Problem to work on => Reply only with how many lines of the listing below hold the word "formation".

----- Data to examine

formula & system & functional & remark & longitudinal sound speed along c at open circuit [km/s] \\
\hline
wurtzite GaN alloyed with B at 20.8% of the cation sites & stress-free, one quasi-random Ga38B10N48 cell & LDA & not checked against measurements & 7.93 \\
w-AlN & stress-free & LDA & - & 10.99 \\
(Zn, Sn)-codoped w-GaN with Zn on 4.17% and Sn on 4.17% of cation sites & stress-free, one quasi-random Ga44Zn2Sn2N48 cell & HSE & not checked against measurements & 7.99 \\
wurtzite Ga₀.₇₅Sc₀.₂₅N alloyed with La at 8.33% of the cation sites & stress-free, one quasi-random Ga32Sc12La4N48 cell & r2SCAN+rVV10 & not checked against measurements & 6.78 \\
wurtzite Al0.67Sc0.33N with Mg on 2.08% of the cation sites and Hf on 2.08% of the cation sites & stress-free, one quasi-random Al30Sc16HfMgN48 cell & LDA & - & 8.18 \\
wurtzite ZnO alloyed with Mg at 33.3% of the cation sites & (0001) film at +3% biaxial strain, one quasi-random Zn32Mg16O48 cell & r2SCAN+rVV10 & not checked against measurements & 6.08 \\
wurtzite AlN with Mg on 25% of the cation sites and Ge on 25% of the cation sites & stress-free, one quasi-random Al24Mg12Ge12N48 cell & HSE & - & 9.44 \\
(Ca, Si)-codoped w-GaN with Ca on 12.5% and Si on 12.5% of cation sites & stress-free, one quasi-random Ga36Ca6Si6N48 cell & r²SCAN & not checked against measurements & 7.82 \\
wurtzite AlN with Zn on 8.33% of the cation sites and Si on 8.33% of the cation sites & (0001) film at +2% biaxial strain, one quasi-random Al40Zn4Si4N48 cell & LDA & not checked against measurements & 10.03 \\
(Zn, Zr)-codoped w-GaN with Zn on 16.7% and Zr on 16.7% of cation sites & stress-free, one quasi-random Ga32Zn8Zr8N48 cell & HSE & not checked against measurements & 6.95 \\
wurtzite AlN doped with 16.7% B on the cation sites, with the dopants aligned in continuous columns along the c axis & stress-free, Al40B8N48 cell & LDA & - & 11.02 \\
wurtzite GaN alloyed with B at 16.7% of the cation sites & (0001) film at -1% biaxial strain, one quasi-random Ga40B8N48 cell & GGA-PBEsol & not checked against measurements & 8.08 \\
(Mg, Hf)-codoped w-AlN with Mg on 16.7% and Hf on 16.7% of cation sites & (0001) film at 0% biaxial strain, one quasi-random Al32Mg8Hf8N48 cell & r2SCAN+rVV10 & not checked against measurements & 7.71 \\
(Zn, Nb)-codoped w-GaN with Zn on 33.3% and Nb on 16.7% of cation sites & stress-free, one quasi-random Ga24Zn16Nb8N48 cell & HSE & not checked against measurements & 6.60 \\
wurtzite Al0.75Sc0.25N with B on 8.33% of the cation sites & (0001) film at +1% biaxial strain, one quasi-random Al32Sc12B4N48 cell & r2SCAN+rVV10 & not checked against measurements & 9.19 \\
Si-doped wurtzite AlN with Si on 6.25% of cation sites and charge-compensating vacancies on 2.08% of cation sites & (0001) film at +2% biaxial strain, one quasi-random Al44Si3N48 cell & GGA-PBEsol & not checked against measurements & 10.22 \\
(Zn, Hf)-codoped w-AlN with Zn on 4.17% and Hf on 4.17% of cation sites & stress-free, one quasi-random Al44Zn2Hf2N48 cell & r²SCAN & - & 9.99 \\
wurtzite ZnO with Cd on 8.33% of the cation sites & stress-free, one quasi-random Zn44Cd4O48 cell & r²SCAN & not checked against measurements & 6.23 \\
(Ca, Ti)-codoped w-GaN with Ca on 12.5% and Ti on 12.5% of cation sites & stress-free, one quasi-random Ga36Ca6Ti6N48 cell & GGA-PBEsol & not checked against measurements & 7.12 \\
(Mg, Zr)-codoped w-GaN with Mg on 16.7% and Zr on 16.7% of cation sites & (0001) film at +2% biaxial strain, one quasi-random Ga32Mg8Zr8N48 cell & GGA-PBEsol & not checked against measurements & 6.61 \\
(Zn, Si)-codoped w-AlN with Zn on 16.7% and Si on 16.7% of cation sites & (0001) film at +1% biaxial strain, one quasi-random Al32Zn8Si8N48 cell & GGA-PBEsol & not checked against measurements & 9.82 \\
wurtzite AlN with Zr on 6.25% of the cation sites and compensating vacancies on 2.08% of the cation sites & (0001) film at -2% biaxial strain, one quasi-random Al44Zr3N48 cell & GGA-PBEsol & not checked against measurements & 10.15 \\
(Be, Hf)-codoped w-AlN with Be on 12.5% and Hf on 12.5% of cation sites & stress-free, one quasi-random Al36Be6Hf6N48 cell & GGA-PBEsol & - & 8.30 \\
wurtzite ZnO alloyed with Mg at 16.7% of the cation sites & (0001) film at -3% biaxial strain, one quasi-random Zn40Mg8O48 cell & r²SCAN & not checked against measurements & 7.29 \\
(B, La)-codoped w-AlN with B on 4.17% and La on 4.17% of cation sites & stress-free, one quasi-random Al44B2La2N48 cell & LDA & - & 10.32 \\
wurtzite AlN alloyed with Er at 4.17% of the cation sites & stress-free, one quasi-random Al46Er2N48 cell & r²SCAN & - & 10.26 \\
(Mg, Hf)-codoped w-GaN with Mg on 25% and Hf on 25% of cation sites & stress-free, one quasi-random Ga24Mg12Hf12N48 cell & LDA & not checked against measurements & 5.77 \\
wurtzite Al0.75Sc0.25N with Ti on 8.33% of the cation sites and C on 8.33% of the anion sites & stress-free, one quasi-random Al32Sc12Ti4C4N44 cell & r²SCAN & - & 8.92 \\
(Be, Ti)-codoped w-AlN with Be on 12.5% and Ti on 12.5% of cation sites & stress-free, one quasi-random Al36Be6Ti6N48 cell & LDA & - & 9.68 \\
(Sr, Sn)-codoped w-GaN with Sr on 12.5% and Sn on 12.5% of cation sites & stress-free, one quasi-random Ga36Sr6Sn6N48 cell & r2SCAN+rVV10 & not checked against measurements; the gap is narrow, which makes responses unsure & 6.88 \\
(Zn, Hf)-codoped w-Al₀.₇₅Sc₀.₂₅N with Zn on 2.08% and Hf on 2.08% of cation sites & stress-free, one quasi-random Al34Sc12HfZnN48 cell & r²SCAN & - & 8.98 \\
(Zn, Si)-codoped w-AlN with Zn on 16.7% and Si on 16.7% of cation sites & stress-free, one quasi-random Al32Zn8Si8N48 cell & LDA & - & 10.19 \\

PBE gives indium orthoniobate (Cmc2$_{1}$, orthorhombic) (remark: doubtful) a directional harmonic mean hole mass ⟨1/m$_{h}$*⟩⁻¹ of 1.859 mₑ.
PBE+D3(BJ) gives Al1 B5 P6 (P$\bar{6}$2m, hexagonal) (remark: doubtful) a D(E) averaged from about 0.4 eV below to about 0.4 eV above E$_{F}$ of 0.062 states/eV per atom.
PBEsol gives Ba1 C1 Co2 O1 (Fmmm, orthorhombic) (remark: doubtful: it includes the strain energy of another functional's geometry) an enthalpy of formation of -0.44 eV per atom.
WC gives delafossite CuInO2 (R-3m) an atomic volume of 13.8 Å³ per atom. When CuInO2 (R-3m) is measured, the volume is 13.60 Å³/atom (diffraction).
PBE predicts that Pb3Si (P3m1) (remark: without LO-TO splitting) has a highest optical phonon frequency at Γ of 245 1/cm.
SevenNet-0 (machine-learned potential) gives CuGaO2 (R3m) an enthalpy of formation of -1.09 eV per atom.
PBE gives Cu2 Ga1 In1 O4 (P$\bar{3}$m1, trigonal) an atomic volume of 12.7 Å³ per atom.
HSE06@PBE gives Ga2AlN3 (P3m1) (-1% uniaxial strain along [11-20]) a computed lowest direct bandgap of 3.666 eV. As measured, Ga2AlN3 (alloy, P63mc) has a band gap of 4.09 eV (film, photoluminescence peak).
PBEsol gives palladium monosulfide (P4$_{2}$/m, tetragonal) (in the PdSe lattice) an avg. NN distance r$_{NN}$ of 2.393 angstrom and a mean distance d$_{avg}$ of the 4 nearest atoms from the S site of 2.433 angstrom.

----------

Task result => 2